__Work to be completed__
Working from the entries below, tally each line that holds "average". Give the tally and nothing else.

__Working data__
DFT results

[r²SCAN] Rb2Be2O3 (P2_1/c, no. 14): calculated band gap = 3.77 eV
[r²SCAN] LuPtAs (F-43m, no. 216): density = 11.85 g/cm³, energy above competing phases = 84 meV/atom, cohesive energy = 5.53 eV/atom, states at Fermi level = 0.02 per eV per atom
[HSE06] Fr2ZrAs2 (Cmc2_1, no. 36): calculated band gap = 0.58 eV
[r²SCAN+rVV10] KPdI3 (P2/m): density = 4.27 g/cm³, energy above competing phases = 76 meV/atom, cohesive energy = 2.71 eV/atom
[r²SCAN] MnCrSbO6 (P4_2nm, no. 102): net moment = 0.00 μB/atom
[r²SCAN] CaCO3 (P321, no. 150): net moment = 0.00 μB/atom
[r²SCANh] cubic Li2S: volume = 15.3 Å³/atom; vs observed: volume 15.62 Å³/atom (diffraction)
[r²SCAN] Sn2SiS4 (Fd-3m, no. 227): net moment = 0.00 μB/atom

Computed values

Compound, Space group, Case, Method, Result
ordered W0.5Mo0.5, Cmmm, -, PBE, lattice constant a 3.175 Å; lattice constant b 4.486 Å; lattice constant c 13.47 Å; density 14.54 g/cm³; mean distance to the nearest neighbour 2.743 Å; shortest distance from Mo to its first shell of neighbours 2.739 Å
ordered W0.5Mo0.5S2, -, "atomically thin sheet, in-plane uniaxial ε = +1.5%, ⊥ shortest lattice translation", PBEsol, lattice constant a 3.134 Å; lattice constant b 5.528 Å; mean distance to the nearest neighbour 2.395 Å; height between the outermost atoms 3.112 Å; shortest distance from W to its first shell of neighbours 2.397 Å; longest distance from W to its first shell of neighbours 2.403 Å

==

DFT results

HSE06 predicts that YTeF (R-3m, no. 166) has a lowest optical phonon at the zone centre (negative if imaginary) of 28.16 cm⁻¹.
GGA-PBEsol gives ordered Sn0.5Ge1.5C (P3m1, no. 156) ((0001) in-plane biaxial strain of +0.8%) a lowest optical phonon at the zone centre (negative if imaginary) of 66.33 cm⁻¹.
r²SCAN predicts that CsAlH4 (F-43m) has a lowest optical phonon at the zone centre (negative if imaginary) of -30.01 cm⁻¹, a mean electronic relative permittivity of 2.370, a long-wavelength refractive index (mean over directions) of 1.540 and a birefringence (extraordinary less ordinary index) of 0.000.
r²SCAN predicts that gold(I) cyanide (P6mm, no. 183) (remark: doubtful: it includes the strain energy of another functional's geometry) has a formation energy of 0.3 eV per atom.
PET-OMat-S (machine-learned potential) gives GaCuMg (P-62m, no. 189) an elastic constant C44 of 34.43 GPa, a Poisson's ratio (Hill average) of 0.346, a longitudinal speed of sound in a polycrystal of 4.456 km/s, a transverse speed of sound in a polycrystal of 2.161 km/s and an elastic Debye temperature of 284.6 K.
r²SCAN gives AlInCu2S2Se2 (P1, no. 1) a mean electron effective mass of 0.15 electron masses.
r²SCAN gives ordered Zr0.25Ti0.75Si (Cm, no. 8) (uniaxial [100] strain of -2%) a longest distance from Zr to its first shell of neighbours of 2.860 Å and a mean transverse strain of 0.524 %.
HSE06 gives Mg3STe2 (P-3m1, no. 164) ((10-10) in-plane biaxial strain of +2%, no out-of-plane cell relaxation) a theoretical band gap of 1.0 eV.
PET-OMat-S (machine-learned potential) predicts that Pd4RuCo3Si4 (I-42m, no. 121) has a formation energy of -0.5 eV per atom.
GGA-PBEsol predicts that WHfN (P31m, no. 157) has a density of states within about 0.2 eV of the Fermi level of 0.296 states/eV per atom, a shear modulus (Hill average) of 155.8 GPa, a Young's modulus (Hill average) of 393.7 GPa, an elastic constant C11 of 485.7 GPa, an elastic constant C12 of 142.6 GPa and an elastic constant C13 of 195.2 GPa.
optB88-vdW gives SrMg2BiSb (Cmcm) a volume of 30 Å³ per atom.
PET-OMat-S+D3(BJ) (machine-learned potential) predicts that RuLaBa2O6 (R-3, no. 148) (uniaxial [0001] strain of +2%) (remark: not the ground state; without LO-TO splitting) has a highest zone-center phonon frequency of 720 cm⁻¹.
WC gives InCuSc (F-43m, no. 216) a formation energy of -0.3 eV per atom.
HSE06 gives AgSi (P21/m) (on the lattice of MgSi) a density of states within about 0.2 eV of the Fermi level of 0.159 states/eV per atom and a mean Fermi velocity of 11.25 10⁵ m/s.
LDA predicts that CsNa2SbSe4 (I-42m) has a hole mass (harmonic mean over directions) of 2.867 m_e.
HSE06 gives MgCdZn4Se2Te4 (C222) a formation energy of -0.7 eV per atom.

__Exercise solution__
2